GOAL OF THE EXERCISE: In the downstream monitor diff below, which three labels cause a tag name to be filtered out even if it contains "azure"?

---------- QUOTED PASSAGE ----------

Refactor downstream monitor

2023-05-24 18:43:16 -04:00 · 2023-05-24 18:43:16 -04:00 · 89384a334a
--- a/comma/downstream/monitor.py
+++ b/comma/downstream/monitor.py
@ -1,9 +1,13 @@
 # Copyright (c) Microsoft Corporation.
 # Licensed under the MIT License.
+"""
+Functions for monitoring downstream repos for missing commits
+"""
+
 import logging

 import approxidate
-from git import GitCommandError
+import git

 from comma.database.driver import DatabaseDriver
 from comma.database.model import (
@ -15,7 +19,7 @@ from comma.database.model import (
 from comma.downstream.matcher import patch_matches
 from comma.upstream.parser import process_commits
 from comma.util import config
-from comma.util.tracking import get_linux_repo, get_tracked_paths, GitProgressPrinter
+from comma.util.tracking import GitProgressPrinter, get_linux_repo, get_tracked_paths


 def update_revisions_for_distro(distro_id, revs):
@ -59,37 +63,27 @@ def update_tracked_revisions(distro_id, repo):
    repo: the git repo object of whatever repo to check revisions in
    """

-    # TODO This is WRONG it's sorting by alphabetization,
-    # which happens to be correct currently but needs to be addressed
-    # git tag can sort by date, but can't specify remote. ls-remote can't naturally sort
-    # until git 1.2.18 - 1.2.17 is the latest version Ubuntu18.04 can get
+    # TODO This is WRONG. It's sorting alphabetically, which happens to be correct currently but
+    # needs to be addressed git tag can sort by date, but can't specify remote.
+    # ls-remote can naturally sort by date, but requires the object to be local

    if distro_id.startswith("Ubuntu"):
-        latest_two_kernels = []
-        tag_lines = repo.git.ls_remote("--t", "--refs", "--sort=v:refname", distro_id).split("\n")
-        tag_names = [tag_line.split("/", 1)[-1] for tag_line in tag_lines]
-        # Filter out edge, and only include azure revisions
-        tag_names = list(
-            filter(
-                lambda x: "azure" in x and "edge" not in x and "cvm" not in x and "fde" not in x,
-                tag_names,
-            )
-        )
-        latest_two_kernels = tag_names[-2:]
-        update_revisions_for_distro(distro_id, latest_two_kernels)
+        tag_names = []
+        for line in repo.git.ls_remote(
+            "--tags", "--refs", "--sort=v:refname", distro_id
+        ).splitlines():
+            name = line.split("/", 1)[-1]
+            if "azure" in name and all(label not in name for label in ("edge", "cvm", "fde")):
+                tag_names.append(name)
+
+        update_revisions_for_distro(distro_id, tag_names[-2:])


-# TODO: Refactor this function into a smaller set of pieces.
-def monitor_subject(monitoring_subject, repo, reference=None):
+def get_missing_cherries(repo, reference):
    """
-    Update the missing patches in the database for this monitoring_subject
-
-    monitoring_subject: The MonitoringSubject we are updating
-    repo: The git repo object pointing to relevant upstream linux repo
+    Get a list of cherry-picked commits missing from the downstream reference
    """

-    reference = monitoring_subject.revision if reference is None else reference
-
    # Get all upstream commits on tracked paths within window
    upstream_commits = set(
        repo.git.log(
@ -114,53 +108,30 @@ def monitor_subject(monitoring_subject, repo, reference=None):
        ).splitlines()
    )

---------- EXCERPTED DATA ----------

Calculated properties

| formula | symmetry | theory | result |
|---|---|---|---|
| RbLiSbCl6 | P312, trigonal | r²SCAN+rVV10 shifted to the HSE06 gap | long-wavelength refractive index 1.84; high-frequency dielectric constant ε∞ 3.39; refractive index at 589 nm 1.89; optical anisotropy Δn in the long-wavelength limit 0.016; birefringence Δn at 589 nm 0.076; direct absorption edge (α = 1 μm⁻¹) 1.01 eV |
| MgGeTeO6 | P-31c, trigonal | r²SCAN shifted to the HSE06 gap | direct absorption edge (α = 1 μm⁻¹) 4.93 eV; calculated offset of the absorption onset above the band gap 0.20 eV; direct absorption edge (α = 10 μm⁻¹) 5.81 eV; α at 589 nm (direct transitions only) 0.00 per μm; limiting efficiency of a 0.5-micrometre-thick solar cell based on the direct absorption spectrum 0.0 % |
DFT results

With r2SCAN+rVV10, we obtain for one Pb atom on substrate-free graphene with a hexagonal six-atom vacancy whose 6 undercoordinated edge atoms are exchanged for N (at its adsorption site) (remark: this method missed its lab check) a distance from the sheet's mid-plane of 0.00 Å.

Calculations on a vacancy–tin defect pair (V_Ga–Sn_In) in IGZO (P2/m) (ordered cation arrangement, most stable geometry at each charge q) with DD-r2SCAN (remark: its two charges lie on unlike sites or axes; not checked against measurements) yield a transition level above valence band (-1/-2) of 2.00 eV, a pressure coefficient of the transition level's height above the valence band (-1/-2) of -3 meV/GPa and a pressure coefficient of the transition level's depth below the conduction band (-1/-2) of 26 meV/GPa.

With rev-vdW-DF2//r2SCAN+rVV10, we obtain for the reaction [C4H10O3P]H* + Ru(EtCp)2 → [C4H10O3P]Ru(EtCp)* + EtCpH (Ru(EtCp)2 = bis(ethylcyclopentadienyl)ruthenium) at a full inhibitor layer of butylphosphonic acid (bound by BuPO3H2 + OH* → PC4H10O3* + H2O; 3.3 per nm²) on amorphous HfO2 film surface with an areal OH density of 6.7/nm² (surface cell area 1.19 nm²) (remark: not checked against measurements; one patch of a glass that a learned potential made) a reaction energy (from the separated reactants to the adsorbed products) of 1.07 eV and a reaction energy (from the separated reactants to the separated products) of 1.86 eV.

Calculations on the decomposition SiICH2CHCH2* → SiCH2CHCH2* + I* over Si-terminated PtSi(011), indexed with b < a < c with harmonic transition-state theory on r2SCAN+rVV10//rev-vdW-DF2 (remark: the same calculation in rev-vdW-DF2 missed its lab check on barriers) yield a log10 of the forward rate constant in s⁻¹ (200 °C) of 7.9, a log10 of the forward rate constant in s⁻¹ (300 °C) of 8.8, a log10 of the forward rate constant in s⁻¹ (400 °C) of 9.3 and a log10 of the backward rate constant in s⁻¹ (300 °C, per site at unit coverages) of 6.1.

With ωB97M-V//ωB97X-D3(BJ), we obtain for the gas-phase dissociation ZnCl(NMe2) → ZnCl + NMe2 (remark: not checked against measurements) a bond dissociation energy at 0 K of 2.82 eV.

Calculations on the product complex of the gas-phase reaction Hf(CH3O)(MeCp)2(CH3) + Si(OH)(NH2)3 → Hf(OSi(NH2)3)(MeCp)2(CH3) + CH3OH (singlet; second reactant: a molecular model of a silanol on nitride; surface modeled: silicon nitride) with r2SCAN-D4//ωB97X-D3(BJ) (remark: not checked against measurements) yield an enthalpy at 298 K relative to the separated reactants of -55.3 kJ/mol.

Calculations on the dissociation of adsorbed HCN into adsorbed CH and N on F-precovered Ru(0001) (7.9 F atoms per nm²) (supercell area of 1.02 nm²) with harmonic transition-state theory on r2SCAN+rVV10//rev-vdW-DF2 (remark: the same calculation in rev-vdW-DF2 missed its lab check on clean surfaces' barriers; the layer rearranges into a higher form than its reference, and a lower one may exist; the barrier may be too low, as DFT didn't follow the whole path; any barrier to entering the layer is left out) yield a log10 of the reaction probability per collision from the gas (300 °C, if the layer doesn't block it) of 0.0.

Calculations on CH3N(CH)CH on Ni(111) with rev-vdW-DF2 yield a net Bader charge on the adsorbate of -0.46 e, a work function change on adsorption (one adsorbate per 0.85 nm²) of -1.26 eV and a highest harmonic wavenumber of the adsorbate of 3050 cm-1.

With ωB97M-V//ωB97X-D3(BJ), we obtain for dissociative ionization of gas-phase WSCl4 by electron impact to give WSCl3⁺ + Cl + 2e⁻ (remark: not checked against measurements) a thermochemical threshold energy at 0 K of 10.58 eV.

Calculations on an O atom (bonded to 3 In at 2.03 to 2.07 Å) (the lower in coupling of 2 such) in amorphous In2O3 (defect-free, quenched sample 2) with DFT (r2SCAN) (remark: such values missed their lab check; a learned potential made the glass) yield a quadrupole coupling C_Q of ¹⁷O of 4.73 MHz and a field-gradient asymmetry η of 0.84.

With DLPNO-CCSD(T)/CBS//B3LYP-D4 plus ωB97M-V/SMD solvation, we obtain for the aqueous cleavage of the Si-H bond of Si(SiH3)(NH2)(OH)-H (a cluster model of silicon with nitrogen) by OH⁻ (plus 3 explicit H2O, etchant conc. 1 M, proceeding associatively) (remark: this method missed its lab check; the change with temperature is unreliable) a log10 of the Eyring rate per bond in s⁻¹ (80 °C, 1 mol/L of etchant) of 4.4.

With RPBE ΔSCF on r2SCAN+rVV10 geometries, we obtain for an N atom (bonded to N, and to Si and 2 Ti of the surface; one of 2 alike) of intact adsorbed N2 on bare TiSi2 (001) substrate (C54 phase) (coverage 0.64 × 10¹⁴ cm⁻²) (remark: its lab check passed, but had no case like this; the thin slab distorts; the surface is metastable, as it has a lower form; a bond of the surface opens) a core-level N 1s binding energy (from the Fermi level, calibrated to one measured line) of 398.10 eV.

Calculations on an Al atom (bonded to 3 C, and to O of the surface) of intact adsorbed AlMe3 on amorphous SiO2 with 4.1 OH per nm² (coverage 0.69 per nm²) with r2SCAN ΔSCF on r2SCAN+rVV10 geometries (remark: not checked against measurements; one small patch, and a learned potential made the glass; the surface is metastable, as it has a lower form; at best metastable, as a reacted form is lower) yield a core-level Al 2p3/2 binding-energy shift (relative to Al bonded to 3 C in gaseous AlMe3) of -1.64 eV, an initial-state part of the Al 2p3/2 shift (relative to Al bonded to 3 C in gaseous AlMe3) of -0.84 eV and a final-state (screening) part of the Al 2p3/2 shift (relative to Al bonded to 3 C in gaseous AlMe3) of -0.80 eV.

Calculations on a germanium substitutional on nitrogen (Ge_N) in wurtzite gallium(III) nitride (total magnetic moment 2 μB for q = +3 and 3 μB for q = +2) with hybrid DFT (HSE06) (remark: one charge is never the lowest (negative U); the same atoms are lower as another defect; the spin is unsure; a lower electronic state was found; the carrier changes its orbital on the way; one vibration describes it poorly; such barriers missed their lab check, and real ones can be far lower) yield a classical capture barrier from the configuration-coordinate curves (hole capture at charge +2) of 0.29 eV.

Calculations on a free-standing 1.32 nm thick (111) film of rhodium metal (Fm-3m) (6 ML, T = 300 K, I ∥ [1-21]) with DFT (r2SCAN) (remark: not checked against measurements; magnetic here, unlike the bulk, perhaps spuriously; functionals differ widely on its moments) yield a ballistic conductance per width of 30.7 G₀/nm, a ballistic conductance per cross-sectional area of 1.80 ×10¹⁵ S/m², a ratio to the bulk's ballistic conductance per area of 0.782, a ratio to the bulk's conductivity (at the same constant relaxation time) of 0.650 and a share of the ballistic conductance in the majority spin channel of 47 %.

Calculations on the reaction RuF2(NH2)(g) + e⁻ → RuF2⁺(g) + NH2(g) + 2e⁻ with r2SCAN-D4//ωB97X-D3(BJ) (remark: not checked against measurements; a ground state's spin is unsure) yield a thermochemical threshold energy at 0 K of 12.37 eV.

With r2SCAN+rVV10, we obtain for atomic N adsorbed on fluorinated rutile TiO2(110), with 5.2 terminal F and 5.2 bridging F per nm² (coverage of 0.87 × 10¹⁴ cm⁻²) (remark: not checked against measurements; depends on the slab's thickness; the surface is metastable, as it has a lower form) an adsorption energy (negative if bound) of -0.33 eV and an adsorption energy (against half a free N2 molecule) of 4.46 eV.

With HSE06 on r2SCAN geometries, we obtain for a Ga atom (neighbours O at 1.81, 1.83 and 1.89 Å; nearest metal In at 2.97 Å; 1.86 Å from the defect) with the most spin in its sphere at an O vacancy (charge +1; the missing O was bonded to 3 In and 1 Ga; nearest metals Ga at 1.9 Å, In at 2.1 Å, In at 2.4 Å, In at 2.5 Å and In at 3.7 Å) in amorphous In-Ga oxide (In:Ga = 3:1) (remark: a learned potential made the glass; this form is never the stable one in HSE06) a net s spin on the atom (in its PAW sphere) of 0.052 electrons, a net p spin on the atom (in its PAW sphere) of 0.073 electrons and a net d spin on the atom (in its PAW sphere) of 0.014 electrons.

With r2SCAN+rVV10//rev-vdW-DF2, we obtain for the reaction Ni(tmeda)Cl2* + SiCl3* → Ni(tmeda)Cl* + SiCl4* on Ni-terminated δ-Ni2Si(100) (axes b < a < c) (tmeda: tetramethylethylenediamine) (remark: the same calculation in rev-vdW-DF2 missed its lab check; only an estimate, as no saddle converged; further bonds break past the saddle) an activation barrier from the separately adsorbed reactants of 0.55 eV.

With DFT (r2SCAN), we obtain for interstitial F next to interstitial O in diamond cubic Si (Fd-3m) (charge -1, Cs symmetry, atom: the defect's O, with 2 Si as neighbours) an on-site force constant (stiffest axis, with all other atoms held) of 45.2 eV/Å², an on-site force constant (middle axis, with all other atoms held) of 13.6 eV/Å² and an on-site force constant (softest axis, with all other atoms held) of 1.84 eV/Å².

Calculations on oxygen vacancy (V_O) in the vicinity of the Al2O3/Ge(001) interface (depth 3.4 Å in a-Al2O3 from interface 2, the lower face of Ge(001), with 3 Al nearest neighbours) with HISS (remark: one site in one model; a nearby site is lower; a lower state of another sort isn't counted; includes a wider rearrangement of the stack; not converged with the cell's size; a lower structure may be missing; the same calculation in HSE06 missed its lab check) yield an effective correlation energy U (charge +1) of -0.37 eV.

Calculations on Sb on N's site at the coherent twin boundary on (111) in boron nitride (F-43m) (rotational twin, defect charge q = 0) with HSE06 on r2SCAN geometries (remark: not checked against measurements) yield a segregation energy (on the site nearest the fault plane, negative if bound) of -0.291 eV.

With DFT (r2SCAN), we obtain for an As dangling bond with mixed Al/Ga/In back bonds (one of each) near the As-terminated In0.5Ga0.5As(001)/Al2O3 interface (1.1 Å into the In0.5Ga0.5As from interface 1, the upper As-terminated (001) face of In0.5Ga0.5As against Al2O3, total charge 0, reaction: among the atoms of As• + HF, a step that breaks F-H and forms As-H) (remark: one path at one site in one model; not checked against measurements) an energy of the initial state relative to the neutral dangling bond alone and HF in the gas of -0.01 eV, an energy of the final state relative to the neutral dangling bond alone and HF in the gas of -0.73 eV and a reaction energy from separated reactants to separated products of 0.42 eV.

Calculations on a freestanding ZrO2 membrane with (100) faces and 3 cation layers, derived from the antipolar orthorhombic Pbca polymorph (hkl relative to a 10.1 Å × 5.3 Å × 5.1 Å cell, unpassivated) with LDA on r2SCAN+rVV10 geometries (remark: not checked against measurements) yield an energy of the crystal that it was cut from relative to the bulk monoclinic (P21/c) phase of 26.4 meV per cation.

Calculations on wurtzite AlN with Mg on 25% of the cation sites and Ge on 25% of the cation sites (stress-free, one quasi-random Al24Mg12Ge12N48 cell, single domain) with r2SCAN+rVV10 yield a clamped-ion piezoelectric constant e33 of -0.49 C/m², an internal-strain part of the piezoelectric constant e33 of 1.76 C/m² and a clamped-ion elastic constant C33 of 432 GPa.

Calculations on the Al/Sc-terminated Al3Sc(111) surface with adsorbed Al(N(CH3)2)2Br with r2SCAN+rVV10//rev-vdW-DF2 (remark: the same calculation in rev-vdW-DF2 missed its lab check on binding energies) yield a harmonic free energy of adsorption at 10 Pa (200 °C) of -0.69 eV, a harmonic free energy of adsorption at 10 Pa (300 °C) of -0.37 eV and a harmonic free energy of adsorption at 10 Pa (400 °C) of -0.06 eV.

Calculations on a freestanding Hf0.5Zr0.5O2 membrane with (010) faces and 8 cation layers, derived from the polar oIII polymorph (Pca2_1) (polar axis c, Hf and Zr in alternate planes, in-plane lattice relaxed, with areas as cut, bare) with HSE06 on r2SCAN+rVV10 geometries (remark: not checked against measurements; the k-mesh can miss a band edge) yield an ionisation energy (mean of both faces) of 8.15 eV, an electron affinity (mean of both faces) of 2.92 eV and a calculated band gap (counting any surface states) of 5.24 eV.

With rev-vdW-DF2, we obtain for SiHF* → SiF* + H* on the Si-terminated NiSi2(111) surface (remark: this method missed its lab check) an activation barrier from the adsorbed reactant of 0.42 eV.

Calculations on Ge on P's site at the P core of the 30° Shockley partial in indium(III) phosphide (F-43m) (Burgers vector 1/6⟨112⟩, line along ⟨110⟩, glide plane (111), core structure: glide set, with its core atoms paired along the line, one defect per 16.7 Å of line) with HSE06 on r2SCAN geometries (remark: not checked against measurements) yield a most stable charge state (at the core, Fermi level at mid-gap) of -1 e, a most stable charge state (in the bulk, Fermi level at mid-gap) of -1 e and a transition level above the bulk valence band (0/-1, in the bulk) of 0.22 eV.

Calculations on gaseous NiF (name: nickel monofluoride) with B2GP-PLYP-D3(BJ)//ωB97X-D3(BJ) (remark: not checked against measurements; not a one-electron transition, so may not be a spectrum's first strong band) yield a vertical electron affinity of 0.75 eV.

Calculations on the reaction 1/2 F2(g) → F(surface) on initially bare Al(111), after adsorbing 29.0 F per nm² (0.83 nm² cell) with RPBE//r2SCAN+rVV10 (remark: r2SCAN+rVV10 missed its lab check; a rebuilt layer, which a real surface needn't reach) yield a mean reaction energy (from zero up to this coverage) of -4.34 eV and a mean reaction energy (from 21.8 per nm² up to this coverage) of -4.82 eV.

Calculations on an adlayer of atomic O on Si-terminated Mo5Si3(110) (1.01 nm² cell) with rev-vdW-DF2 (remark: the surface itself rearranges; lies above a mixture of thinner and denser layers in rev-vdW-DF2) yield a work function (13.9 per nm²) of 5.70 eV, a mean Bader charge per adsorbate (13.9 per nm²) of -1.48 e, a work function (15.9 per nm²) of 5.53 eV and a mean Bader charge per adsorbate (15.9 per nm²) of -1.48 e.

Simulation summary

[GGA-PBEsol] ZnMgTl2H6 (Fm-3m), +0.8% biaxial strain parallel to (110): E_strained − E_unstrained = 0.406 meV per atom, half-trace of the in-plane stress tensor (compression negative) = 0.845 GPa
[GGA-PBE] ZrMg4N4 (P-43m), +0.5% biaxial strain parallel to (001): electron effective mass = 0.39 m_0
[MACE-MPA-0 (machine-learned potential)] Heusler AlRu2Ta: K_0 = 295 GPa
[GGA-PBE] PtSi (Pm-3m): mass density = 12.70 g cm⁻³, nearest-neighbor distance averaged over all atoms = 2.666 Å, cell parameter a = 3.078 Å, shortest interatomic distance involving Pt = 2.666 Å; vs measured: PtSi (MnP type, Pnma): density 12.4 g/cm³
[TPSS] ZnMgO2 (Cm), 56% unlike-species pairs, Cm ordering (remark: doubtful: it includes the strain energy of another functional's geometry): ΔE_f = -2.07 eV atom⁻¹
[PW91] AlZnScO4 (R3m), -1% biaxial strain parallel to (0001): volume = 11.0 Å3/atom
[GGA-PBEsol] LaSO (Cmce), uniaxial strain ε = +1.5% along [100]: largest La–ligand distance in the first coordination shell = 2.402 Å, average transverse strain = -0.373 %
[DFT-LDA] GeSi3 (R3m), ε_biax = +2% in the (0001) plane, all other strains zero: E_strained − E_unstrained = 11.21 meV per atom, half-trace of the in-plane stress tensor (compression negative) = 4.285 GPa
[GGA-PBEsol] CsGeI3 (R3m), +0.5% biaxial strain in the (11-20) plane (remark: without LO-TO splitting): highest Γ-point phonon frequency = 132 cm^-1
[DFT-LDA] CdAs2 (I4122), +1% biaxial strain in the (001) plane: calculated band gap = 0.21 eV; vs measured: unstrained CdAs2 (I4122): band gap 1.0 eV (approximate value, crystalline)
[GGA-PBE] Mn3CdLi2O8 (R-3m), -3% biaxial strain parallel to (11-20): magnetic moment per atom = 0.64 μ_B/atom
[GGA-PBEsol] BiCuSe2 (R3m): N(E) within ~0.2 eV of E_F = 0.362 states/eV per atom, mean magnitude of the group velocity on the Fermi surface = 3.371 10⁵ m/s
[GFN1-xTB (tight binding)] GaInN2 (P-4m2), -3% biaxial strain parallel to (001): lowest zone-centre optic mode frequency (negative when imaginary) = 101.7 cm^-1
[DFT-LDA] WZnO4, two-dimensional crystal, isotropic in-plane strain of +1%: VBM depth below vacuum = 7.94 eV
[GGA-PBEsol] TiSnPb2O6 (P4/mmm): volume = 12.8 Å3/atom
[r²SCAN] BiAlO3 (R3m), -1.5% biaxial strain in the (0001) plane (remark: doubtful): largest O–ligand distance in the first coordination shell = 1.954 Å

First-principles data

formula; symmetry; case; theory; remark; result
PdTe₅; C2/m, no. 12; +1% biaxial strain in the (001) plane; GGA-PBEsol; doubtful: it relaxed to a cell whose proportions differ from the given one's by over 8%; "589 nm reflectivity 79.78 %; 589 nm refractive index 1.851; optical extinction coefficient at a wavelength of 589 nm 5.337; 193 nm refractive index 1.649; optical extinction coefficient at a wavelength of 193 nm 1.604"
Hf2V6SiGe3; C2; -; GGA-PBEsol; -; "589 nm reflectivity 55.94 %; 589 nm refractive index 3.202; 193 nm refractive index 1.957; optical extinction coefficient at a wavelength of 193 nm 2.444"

----------

SOLUTION TO THE PROBLEM: The labels "edge", "cvm", and "fde".